I was wandering if there is a nice geometric way of visualising $\pi_3(\mathbb{S}^2)$. Thanks in advance.

Answer 1

Let me make a stab at amplifying @NicolasHemelsoet's answer, using a bunch of unsubstantiated but plausible claims:

Suppose $f : S^3 \to S^2$ is a continuous map. Replace $f$ by a new map (which I'll still call $f$) that's actually smooth, but is homotopic to the original.

Most points of $S^2$ will be "nice" (by Sard's Theorem), so that for any two such nice points $p$ and $q$ in the 2-sphere, their preimages are both 1-manifolds. To keep things simple, let's assume that they're actually connected 1-manifolds, hence are closed curves in the 3-sphere.

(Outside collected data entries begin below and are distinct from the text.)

MgZr2ScN (space group P4/mmm); rSCAN; electronic density of states near the Fermi level (within about 0.2 eV) 0.444 states/eV per atom
Sn4SrSe5 (space group Immm), uniaxially strained by -2% along [010]; HISS; cell volume per atom 27.5 Å³/atom
Sc2S2O6ClF (space group Pm), in the unit cell of Sc2Se2O6ClF; PBEsol (remark: without LO-TO splitting); highest optical phonon frequency at Γ 1000 cm^-1
HfZr4S3Se7 (space group P3m1), +2% uniaxial strain along [11-20]; r2SCAN+rVV10; cell volume per atom 25.0 Å³/atom
Ga2CuAgSe4 (space group I-42m); PET-OMAD-S (machine-learned potential); softest optical mode frequency at q = 0 (negative if unstable) 48.32 cm^-1; mean phonon thermal conductivity κph at a temperature of 300 K 1.940 W/m-K; κL perpendicular to c at 300 K 2.051 W/m-K; lattice thermal conductivity parallel to c (300 K) 1.716 W/m-K; average lattice thermal conductivity of the isotopically pure crystal at 300 K 1.951 W/m-K
MgYCu2Si2 (space group P-3m1); LDA; cell volume per atom 15.6 Å³/atom
Mo2Y5LaO12 (space group P1); WC (remark: doubtful: it includes the strain energy of another functional's geometry); E_f -3.23 eV per atom
Cd2BaRb2O4 (space group C2/m); PBEsol; compression modulus 45 GPa
Mg3Zn3S2Te3Se (space group Cm), -2% uniaxial strain along [010]; r2SCAN; softest optical mode frequency at q = 0 (negative if unstable) 38.42 cm^-1; average high-frequency dielectric constant 5.606; polarization-averaged long-wavelength refractive index 2.368
GaPtHf (space group P-6m2); HSE06; calculated E_gap 0.00 eV
Cu4NbIn (space group F-43m); PBEsol+SOC (remark: doubtful: a missing or small moment may come from starting with too little spin, or none); total magnetic moment per atom 0.00 μ_B/atom
CeMg2Si2-type Pd2BaAs2; WC; electronic density of states near the Fermi level (within about 0.2 eV) 0.471 states/eV per atom
Mo3Nb5 (space group P4/mmm), biaxially strained by +2% in the (100) plane; SevenNet-l3i5 (machine-learned potential) (remark: without LO-TO splitting); highest optical phonon frequency at Γ 186 cm^-1
MgB2GeN4 (space group I-42m), uniaxially strained by -1.2% along [100]; r2SCAN; softest optical mode frequency at q = 0 (negative if unstable) 323.2 cm^-1; average high-frequency dielectric constant 5.027; polarization-averaged long-wavelength refractive index 2.242
CaCsCO3F (space group P-6m2); r2SCAN; calculated smallest valence-to-conduction band gap at the same k-point 5.023 eV
AgRbF5 (space group C2/m); PBEsol; θD from the mean sound velocity 215.2 K
W3RhAl4 (space group Cmmm); PBEsol; cell volume per atom 14.7 Å³/atom
Mg5S4Te (space group R3m); MACE-MPA-0+D3(BJ) (machine-learned potential) (remark: without LO-TO splitting); highest optical phonon frequency at Γ 392 cm^-1
InPtMg (space group F-43m); PET-OMAD-S (machine-learned potential); polycrystalline longitudinal sound velocity 3.621 km/s; polycrystalline transverse sound velocity 1.574 km/s; θD from the mean sound velocity 192.2 K
Ta2LaGe2 (space group I4/mmm); mBEEF; electronic density of states near the Fermi level (within about 0.2 eV) 0.309 states/eV per atom
Zn5Ag (space group P-62m); r2SCAN; (ρλ)_c 11.25 10⁻¹⁶ Ω m²
In3CdNa2Ba6 (space group Immm); PBEsol; density ρ 4.814 g/cm^3; average nearest-neighbour interatomic distance 3.604 angstrom; lattice constant a 5.983 angstrom; lattice parameter b 8.516 angstrom; cell parameter along the c axis 17.96 angstrom; mean separation ⟨d⟩ between cadmium and its 8 closest neighbors 3.570 angstrom
Ag8SF6 (space group R-3), biaxially strained by +1% in the (10-10) plane; PET-MAD-S 1.6 (machine-learned potential); softest optical mode frequency at q = 0 (negative if unstable) 15.56 cm^-1
In3BAsSb3 (space group R3m); MACE-MPA-0 (machine-learned potential); cell volume per atom 30.1 Å³/atom
V7Mo (space group I4/mmm); PBEsol; second-order elastic constant C33 316.6 GPa; second-order elastic constant C44 21.02 GPa; Poisson's ratio (Voigt–Reuss–Hill average) 0.415; polycrystalline longitudinal sound velocity 6.003 km/s; polycrystalline transverse sound velocity 2.286 km/s; θD from the mean sound velocity 326.6 K
BaSO3 (space group P21/m); PET-OMAD-S (machine-learned potential) (remark: without LO-TO splitting); highest optical phonon frequency at Γ 927 cm^-1
Ga3AlN4 (space group R3m), -1.6% uniaxial strain along [11-20]; r2SCAN; calculated E_gap 2.58 eV [experiment: Al0.25Ga0.75N (alloy, amorphous): optical gap = 4.1 eV (film, from transmission cutoff near 300 nm, UV-visible transmission)]
Li2AcBSe2S2 (space group Fmm2); PBEsol; electron effective mass m* 0.43 m0
GaIn2Ag3Pd3Pt3 (space group Cmm2); MS-B86bl; cell volume per atom 16.2 Å³/atom
AlAg2BS4 (space group I-4), biaxially strained by -0.75% in the (001) plane; r2SCAN; energy relative to the unstrained structure 0.505 meV atom⁻¹; half-trace of the in-plane stress tensor (compression negative) -0.601 GPa
SnPbSi2O8 (space group P2/m); PBE0; calculated E_gap 3.30 eV
MgNbGa2 (space group P4/mmm); r2SCAN; density ρ 6.470 g/cm^3; average nearest-neighbour interatomic distance 2.829 angstrom; lattice constant a 4.125 angstrom; cell parameter along the c axis 3.871 angstrom; mean Nb-site bond distance (CN = 12) 2.858 angstrom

The preimage $\gamma$ of $p$ can be oriented as follows: suppose $P$ is a point with $f(P) = p$. Then $df(P)$ maps the tangent $u$ to $\gamma$ at $P$ to the zero vector, but if you pick two vectors $v$ and $w$ that are perpendicular to $u$ and look at $df(P)[v]$ and $df(P)[w]$, you get a basis for the tangent space of $S^2$ at $p$. If it's an oriented basis, good. If not, swap $v$ and $w$. OK, so now you have two vectors, $v, w$ at $P \in S^3$, and their images, under $df(P)$, form an oriented basis for $S^2$. Extend these to $v, w, u$; this will either be an oriented basis for the tangent space to $S^3$ at $P$ or anti-oriented. If it's anti-oriented, reverse $u$. Now the vector $u$ gives you an orientation for the curve $\gamma$.

Whew!

So you've got two oriented curves in the 3-sphere, one for $P$, one for $Q$. You compute their linking number $s$. Amazingly enough, the value of $s$ is independent of the choice of $P$ and $Q$, and indeed, of $p$ and $q$ (as long as you stick to "nice" points). That linking number $s$ is an integer which tells you which element of $\pi_3(S^2)$ the function $f$ belongs to.

For the hopf map, the preimages of any two points are two linking circles, so its degree is $\pm 1$.

Answer 2

A generator is given by the Hopf fibration $p :S^3 \to S^2$.